Following are some highlights from the breakfast:
How did fulfillment and warehousing really become number one and number two positions among investors? The answer is the fact that the supply chain has been stressed in an unbelievable way. Some of the drivers of this stress have been the impact of fuel costs: We had a $139 a barrel increase over 115 months, between November 1998 and June 2008. This was followed by an $80 a barrel fall for 19 months between June 14 and January 16. Transportation costs are a critical part of the business supply chain. The fluctuations throw havoc into the supply chain manager’s agenda.
Clearly, we’d have to look at the Panama Canal. For the last several decades, our ports have been serviced by ships that have been in the 7,000 to 8,000 TEUs. The newer class ships have been 14,000 TEUs, but most recently, entering our ports are ships in 20 to 22,000 TEU size.
There has been a push to invest in the major ports across America. In just over a decade, the Ports of Los Angeles and Long Beach have both made multi-billion dollar investments in their infrastructure to accommodate an enormous surge in containers, caused primarily by this growth in the capacity of these super Post Panamax Ships.
Internet sales will continue to soar. In 2017, we had $409 billion in internet sales. That’s going to grow by 56 percent to $638 billion in five years.

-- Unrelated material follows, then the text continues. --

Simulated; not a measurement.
{"reaction": "HfF4 + Al(C2H5)3 → Hf(C2H5)F3 + Al(C2H5)2F", "what": "Exchange of ligands in the gas: F on Hf changes places with C2H5 on the Al of Al(C2H5)3.", "about": "One reaction of two uncharged molecules in the gas. The first is a precursor for atomic layer or chemical vapour deposition, a fragment of one or the product of its earlier exchanges, and the other a co-reactant, etchant, by-product or radical that it may meet. Such reactions run where doses overlap, and are only analogues of those on a surface. The reaction was listed by rule, so the same pair may react faster in another way, and its molecules may never have been made. Each is taken as a monomer, though some, such as BH3 and many of Al's, dimerise. Formulas show which atoms are joined, and no multiple bonds.", "method": {"program": "PySCF 2.15.1, in Gaussian basis sets with density fitting. Elements beyond Kr have scalar-relativistic core potentials, and lighter ones no relativity.", "search": "The learned potential OrbMol-v2 searched each molecule's shapes, conformers and spins. It sought the path from random guesses with the bonds half made, and by drawing the free molecules together, and followed each saddle down on both sides. Isomers of one complex are taken to interconvert freely.", "structures": "The lowest few forms of each molecule and the lowest path's saddles were relaxed in ωB97X-D3(BJ), in def2-TZVP with def2-SVP on C and H. So were that path's intermediates, and the reactants' complex and the deepest one where the potential binds them by over 34 kJ/mol, in one whole spin. That functional also gave the harmonic vibrations (by finite differences), the dipoles, the Hirshfeld charges and the Mayer bond orders.", "energies": "Single points on those structures in def2-TZVPD, with no counterpoise correction. ωB97M-V is the main method, and each molecule has the spin that is lowest in it. Open shells are unrestricted, and so is a singlet saddle or d complex where ωB97X-D3(BJ) finds that lower. Those states were tested for stability only in that functional, from which the others start. r²SCAN has no exact exchange, and usually puts barriers too low. Spin–orbit coupling is left out, but for the levels of free O, OH and halogen atoms, which are from separate first-order PBE0 runs in our DFT code.", "CCSD(T)": "On restricted Hartree–Fock orbitals with a frozen core, in def2-TZVPP, plus MP2's change on going to def2-QZVPP. It isn't extrapolated to a complete basis. Transition metals' outer s and p shells, and the d shells of Ga to Br and In to I, are correlated in these valence bases with no counterpoise correction, which overbinds their saddles and complexes (by 9 to 26 kJ/mol, or 16 to 39%, in three tests in MP2).", "thermal_terms": "Ideal gases at 1 bar, of rigid rotors with unscaled harmonic vibrations, each in one conformer. The entropy of modes under about 100 cm⁻¹ is damped by Grimme's formula. All the methods share these terms.", "rates": "Transition-state theory from the free reactants over each saddle, with Eckart's tunnelling. That is in series with their meeting, as hard spheres 5 Å across, and with the products' parting, by detailed balance with such a meeting (or for a single product, with its falling apart at kT/h). They're forward rates, in the limit of high pressure, with any complex in a steady state. An error of 10 kJ/mol changes one eightfold at 300 °C. The shared entropies' error can be tenfold too, and isn't in the spread."}, "known_errors": ["Against measurements on small molecules, ωB97M-V missed three of our five marks. Its reaction enthalpies are off by 7 kJ/mol on average (8%) in 27 cases with no transition metal, which passed, and by 20 (24%) in 14 with one, which missed. Its 16 rates of abstraction are off threefold on average, which passed. Its 12 other rates are off twentyfold, and their changes between like cases by 106%, which missed. The worst are its only two of transition metals: Ti(NMe2)4 with NH3 is ten million times too slow, for no known reason, and Fe(CO)4 with H2, which changes spin, 20,000 times too fast. Its 20 activation energies are off by 7 kJ/mol (42%), which missed. In that order CCSD(T), which lacks that Ti case, is off by 6%, 16%, elevenfold, eightfold and 21%. Four more cases have no calculated rate. Nearly all the rates are of silanes and germanes, and none is of Mo, W, Ru, Rh or Ir, nor of an exchange between centres, a silylation, an addition to an oxo or a transfer of O.", "In 47 random cases with a rate, most of them small, a separate search from other random starts gave one over ten times higher in 1 (2%), by 300,000 times, and over ten times lower in 2."], "molecules": {"HfF4": {"spin": "singlet", "reacting_bonds": ["Hf–F 1.90 Å, order 0.98"], "charges_e": ["Hf +1.07"], "dipole_D": 0.01, "symmetry_number": 12}, "Al(C2H5)3": {"spin": "singlet", "reacting_bonds": ["Al–C 1.96 Å, order 1.03"], "charges_e": ["Al +0.57"], "dipole_D": 0.0, "symmetry_number": 3}, "Hf(C2H5)F3": {"spin": "singlet", "reacting_bonds": ["Hf–C 2.20 Å, order 1.00"], "charges_e": ["Hf +0.95"], "dipole_D": 1.25, "symmetry_number": 1}, "Al(C2H5)2F": {"spin": "singlet", "reacting_bonds": ["Al–F 1.67 Å, order 1.06"], "charges_e": ["Al +0.63"], "dipole_D": 1.93, "symmetry_number": 1}}, "reaction_enthalpy_at_298_K_kJ_mol": {"ωB97M-V": 12.8, "PW6B95-D3(BJ)": 9.9, "PBE0-D3(BJ)": 12.6, "r²SCAN-D4": 13.1, "CCSD(T)": 9.2, "range": "3.9 kJ/mol, 34% of their mean size", "signs": "agree"}, "of_which_zero_point_kJ_mol": -0.1, "reaction_entropy_at_298_K_J_mol_K": 33.0, "ωB97M-V_reaction_free_energy_at_1_bar_kJ_mol": {"100 °C": 0.6, "200 °C": -2.5, "300 °C": -5.5, "400 °C": -8.6}, "paths": [{"whole_spin": "singlet", "tries": 132, "path": "The lowest found. A lower one may exist.", "stages": [{"no_saddle_in_DFT": "The potential has one between the reactants' complex and an intermediate with both the old and the new bonds. DFT converged no saddle from it.", "electronic_energy_of_the_potentials_saddle_over_the_free_reactants_kJ_mol": {"ωB97M-V": -97.3, "PW6B95-D3(BJ)": -100.9, "PBE0-D3(BJ)": -91.1, "r²SCAN-D4": -96.8, "range": "9.8 kJ/mol, 10% of their mean size", "signs": "agree"}}, {"saddle_between": "an intermediate with both the old and the new bonds and the products' complex, by descents on the potential, whose saddle is like this one", "imaginary_mode_cm-1": "39i", "enthalpy_over_the_free_reactants_at_298_K_kJ_mol": {"ωB97M-V": -53.4, "PW6B95-D3(BJ)": -54.5, "PBE0-D3(BJ)": -44.9, "r²SCAN-D4": -49.1, "range": "9.6 kJ/mol, 19% of their mean size", "signs": "agree"}, "of_which_zero_point_kJ_mol": 4.7, "entropy_at_298_K_J_mol_K": -169.7, "parting": ["Hf–F 2.27 Å, order 0.26", "Al–C 3.57 Å, order 0.00"], "forming": ["Hf–C 2.24 Å, order 0.96", "Al–F 1.72 Å, order 0.77"], "charge_on_the_first_reactants_atoms_e": -0.23, "structure_Å": "Hf 0.00 0.00 0.00; F -0.53 1.67 -0.78; F 0.70 -1.91 1.00; F -1.01 -1.25 -1.06; F -0.32 0.37 1.88; Al 1.92 -2.03 2.22; C 2.74 -0.42 2.89; H 2.23 0.48 2.51; H 2.57 -0.41 3.99; C 4.25 -0.34 2.61; H 4.46 -0.28 1.52; H 4.71 0.55 3.06; H 4.79 -1.22 3.00; C 2.14 0.13 -0.62; H 2.78 -0.66 -0.18; H 2.13 -0.09 -1.71; C 2.78 1.51 -0.39; H 2.82 1.77 0.68; H 2.20 2.31 -0.89; H 3.81 1.57 -0.78; C 2.26 -3.87 2.70; H 2.43 -4.46 1.79; H 1.32 -4.28 3.12; C 3.42 -4.06 3.70; H 3.53 -5.11 4.01; H 3.27 -3.47 4.62; H 4.38 -3.74 3.26"}], "lowest_complexes_found": [{"what": "the products' complex", "enthalpy_over_the_free_reactants_at_298_K_kJ_mol": {"ωB97M-V": -144.2, "PW6B95-D3(BJ)": -147.2, "PBE0-D3(BJ)": -132.7, "r²SCAN-D4": -144.0, "range": "14.5 kJ/mol, 10% of their mean size", "signs": "agree"}, "entropy_at_298_K_J_mol_K": -168.4, "parting": ["Hf–F 2.14 Å, order 0.43", "Al–C 4.37 Å, order 0.00"], "forming": ["Hf–C 2.19 Å, order 1.04", "Al–F 1.82 Å, order 0.58"], "other_bonds_between_the_two": ["F–Al 1.82 Å, order 0.58"], "charge_on_the_first_reactants_atoms_e": -0.12}, {"what": "an intermediate with both the old and the new bonds", "enthalpy_over_the_free_reactants_at_298_K_kJ_mol": {"ωB97M-V": -106.3, "PW6B95-D3(BJ)": -112.0, "PBE0-D3(BJ)": -100.3, "r²SCAN-D4": -107.7, "range": "11.7 kJ/mol, 11% of their mean size", "signs": "agree"}, "entropy_at_298_K_J_mol_K": -186.7, "parting": ["Hf–F 2.18 Å, order 0.39", "Al–C 2.03 Å, order 0.72"], "forming": ["Hf–C 2.58 Å, order 0.36", "Al–F 1.80 Å, order 0.64"], "other_bonds_between_the_two": ["Hf–Al 2.69 Å, order 0.16", "Hf–C 2.60 Å, order 0.34"], "charge_on_the_first_reactants_atoms_e": -0.22}]}], "rates": {"°C": [100, 200, 300, 400], "log10_rate_constant_cm3_per_molecule_and_s": {"ωB97M-V": [-9.9, -9.9, -10.3, -10.8], "PW6B95-D3(BJ)": [-9.8, -9.8, -10.2, -10.7], "PBE0-D3(BJ)": [-10.0, -10.3, -11.0, -11.5], "r²SCAN-D4": [-10.0, -10.1, -10.6, -11.1], "range": [0.2, 0.5, 0.8, 0.8]}, "ωB97M-V_log10_chance_per_collision": [-0.3, -0.3, -0.8, -1.4], "ωB97M-V_limited_at_300_°C_by": "a saddle", "ωB97M-V_tunnelling_factor_at_the_highest_saddle": [1.0, 1.0, 1.0, 1.0]}, "doubts": ["Some of these results are doubtful; see the notes after them."], "notes_on_the_results": {"doubts": ["A stage of the singlet path has no saddle in DFT, and its rate takes that stage to be no bottleneck.", "Its highest saddle lies below the free reactants in electronic energy, where transition-state theory overstates the rate. No barrier was sought on the way into the complex before it.", "At 100 °C and 1 bar a complex's free energy in ωB97M-V is 81 kJ/mol under both the free reactants' and the products'. So once collisions have cooled it the pair can be held there, and the products may come far more slowly than this rate, which counts only free reactants."]}, "run_times": ["search over shapes, conformers and spins, with the learned potential OrbMol-v2, 4 runs (5 to 22 atoms): 16 to 98 s each on 4 vCPUs (AMD EPYC, Intel Xeon).", "ωB97X-D3(BJ) relaxations and vibrations, and single points in four functionals, in PySCF, 4 runs (5 to 22 atoms): 80 to 856 s each on 8 vCPUs (AMD EPYC, Intel Xeon).", "search for a reaction's path, with the learned potential OrbMol-v2 (27 atoms): 1,806 s on 16 vCPUs (AMD EPYC).", "ωB97X-D3(BJ) saddle search and vibrations, and single points in four functionals, in PySCF, 2 runs (27 atoms): 4,043 to 5,237 s each on 16 vCPUs (AMD EPYC, Intel Xeon).", "ωB97X-D3(BJ) relaxation of a complex, its vibrations, and single points in four functionals, in PySCF, 3 runs (27 atoms): 2,673 to 3,952 s each on 16 vCPUs (AMD EPYC).", "CCSD(T) in a triple-zeta basis, and MP2 in that and a quadruple-zeta one, in PySCF (5 atoms): 209 s on 8 vCPUs (AMD EPYC).", "CCSD(T) in a triple-zeta basis, and MP2 in that and a quadruple-zeta one, in PySCF (22 atoms): 1,993 s on 32 vCPUs (AMD EPYC).", "CCSD(T) in a triple-zeta basis, and MP2 in that and a quadruple-zeta one, in PySCF, 2 runs (11 to 16 atoms): 665 to 998 s each on 16 vCPUs (AMD EPYC, Intel Xeon)."]}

What’s new in today’s centers? We’re taking advantage of the vertical cue. We’re employing what we call “goods to persons solutions” within fulfillment centers and what these do, which take advantage of primary wastes within a warehouse. These are the extraneous touchpoints that it might take to fulfill an order. I want to touch the order as few times as possible and get it out to the customer. Get it there quickly to fulfill that promise of same day or next-day delivery.
What’s coming down the pipeline? We’re going to see an increasing need for robots within fulfillment centers. You’ll see goods to robot delivery for order fulfillment, so you’ll have robots involved in the picking process. It’s really going to increase the order accuracy.
You won’t have human error. You won’t have worker’s comp claims in the warehouse. It’ll have high order accuracy. These robots don’t have to take a lunch break. They don’t have to sleep. They pick around the clock, and it continues to meet that demand for our clients to get orders out the door on a near 24/7 basis.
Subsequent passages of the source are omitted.